**PAGE EXCERPT**
-- Opening Marker --
Ayelish McGarvey has an interesting piece in the current American Prospect.
Meet the “freestyle evangelicals.” Compelled by evangelicalism’s conservative theology but averse to the right wing’s intolerance and lack of charity toward the poor, they occupy a curious political middle ground. Every four years they independently evaluate the state of the union through the lens of a Jesus-centered faith. But their concerns extend beyond the conservative morality issues of abortion and gay marriage to progressive matters of social justice, America’s role in the world, and care for the environment. The sociologist Stephen Hart describes Christian faith as comprising a set of elemental moral “building blocks” that believers “assemble” in countless combinations to construct their social ethics. Freestyle evangelicals have neither an exclusively Democratic nor Republican worldview; they say they often find themselves in the tiresome position of electing officials who will do the least amount of damage rather than the most good. As one believer told the Prospect, “I am a political moderate, not despite my theological conservatism but because of it.”
-- Closing Marker --
**BRIEF**
According to the text on freestyle evangelicals, which sociologist describes Christian faith as comprising a set of elemental moral "building blocks"?

**DATASET**
-- Opening Marker --
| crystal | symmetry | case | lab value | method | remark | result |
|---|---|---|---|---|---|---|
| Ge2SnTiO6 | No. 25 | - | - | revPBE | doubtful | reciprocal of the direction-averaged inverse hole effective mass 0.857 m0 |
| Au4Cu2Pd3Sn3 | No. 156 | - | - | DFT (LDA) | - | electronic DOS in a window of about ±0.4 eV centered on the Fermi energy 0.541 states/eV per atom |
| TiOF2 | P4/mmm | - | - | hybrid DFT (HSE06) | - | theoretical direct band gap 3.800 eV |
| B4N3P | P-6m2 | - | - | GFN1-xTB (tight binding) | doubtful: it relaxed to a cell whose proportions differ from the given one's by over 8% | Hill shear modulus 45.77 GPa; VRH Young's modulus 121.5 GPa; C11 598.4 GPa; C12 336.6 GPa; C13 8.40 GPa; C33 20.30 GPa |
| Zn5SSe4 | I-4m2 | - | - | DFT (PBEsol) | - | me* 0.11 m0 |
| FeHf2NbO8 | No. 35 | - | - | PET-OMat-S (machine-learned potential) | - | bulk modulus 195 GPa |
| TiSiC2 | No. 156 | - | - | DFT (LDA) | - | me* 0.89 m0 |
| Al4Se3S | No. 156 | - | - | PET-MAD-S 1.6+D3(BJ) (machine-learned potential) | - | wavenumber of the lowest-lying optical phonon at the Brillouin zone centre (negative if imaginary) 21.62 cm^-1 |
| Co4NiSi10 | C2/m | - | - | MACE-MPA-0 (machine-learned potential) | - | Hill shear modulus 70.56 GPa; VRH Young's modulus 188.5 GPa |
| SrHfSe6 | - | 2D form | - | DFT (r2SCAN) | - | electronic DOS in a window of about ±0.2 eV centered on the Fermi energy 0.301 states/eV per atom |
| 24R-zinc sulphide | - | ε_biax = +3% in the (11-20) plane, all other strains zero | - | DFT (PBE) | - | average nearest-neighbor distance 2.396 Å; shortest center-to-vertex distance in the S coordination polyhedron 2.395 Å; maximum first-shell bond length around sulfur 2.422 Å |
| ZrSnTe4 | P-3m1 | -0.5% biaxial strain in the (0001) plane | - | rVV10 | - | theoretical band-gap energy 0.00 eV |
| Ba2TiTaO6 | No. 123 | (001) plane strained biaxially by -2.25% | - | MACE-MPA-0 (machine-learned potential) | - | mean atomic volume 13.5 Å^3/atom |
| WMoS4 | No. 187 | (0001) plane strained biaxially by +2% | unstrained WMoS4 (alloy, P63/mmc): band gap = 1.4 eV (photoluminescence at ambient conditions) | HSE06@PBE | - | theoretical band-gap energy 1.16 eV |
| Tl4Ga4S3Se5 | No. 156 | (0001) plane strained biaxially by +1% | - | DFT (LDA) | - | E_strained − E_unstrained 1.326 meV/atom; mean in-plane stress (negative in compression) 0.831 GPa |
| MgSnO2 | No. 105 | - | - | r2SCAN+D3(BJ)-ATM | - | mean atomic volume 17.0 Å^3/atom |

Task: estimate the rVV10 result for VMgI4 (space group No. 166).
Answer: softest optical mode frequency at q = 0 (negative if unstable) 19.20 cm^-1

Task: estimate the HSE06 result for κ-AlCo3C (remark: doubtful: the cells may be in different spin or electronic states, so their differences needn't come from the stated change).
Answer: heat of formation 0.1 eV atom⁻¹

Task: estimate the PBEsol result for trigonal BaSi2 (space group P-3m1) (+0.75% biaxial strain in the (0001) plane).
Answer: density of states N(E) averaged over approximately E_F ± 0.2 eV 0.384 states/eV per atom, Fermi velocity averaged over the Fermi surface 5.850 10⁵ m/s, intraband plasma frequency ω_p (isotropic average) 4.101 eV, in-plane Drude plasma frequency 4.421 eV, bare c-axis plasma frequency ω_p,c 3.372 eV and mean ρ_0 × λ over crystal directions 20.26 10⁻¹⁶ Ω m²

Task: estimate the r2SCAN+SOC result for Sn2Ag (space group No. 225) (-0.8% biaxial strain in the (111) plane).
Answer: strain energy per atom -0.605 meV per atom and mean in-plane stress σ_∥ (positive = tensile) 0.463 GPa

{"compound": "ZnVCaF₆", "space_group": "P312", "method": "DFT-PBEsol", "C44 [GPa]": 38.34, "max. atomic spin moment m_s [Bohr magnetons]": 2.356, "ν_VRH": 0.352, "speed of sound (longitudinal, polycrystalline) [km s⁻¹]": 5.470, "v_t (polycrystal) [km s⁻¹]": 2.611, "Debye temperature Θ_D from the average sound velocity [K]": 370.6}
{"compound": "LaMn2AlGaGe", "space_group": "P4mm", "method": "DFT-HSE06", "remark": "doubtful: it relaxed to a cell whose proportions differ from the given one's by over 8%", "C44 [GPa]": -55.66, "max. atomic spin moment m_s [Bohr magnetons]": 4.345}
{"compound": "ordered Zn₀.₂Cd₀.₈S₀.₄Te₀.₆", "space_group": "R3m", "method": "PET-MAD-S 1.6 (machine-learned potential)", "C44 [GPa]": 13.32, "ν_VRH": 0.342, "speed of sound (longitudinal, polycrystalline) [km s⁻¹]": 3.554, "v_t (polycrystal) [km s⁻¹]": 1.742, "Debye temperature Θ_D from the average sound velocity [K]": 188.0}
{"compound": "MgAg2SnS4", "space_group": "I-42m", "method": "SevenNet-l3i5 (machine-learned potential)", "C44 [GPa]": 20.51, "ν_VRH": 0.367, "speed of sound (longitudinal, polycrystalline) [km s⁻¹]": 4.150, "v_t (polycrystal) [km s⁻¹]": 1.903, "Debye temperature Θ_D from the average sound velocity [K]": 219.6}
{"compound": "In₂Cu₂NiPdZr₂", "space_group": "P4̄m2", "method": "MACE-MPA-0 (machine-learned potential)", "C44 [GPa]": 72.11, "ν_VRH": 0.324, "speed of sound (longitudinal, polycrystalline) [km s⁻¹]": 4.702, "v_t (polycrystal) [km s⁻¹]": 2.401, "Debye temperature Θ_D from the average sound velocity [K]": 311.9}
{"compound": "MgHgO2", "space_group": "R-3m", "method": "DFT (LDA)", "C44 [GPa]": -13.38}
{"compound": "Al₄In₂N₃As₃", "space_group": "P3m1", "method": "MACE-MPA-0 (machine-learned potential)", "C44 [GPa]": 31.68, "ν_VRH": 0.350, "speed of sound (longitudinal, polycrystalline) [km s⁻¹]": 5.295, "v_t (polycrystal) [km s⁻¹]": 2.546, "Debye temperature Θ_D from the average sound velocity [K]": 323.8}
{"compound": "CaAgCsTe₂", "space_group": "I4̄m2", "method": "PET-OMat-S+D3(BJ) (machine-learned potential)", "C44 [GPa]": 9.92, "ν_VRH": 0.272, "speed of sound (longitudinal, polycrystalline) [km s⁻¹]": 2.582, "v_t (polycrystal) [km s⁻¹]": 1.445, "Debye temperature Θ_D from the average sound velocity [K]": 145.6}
-- Closing Marker --
-- Opening Marker --
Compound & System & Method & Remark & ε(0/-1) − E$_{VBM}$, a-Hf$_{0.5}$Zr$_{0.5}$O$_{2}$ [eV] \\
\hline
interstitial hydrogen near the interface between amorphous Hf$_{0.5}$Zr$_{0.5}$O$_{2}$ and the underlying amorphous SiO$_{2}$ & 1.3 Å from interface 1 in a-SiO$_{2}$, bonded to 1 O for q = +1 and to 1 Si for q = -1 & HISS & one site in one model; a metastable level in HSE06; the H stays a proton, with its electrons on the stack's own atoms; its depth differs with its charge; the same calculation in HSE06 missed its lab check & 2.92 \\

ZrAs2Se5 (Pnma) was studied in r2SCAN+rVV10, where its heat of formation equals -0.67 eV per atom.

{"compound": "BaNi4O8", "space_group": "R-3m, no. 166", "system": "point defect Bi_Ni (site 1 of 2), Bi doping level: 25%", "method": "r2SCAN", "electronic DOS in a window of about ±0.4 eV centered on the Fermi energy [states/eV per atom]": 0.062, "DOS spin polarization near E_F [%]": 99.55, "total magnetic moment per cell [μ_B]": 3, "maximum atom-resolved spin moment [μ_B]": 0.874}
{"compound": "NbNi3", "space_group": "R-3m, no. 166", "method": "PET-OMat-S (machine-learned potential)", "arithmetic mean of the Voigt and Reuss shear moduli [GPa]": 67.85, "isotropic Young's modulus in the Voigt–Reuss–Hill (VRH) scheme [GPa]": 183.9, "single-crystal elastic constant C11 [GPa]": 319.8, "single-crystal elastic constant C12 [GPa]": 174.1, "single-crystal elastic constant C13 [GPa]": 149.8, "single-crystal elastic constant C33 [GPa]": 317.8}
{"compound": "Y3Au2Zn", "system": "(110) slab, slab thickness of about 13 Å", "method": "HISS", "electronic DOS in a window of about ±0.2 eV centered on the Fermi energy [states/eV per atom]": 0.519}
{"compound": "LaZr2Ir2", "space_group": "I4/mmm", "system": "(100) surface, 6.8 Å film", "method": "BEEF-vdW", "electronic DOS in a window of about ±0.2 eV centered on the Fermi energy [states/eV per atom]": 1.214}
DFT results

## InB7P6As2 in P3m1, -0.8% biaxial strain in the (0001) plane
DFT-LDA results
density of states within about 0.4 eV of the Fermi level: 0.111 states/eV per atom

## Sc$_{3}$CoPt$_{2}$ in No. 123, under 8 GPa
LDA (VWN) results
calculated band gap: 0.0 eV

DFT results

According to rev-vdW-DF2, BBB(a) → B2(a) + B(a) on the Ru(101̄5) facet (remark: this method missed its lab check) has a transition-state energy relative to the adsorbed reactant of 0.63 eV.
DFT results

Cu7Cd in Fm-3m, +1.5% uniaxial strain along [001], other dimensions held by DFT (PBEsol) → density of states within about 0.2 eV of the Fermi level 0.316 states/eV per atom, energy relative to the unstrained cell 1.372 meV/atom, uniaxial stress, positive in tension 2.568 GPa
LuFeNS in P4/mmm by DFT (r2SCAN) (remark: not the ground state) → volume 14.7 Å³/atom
-- Closing Marker --
**WRITTEN SOLUTION**
Stephen Hart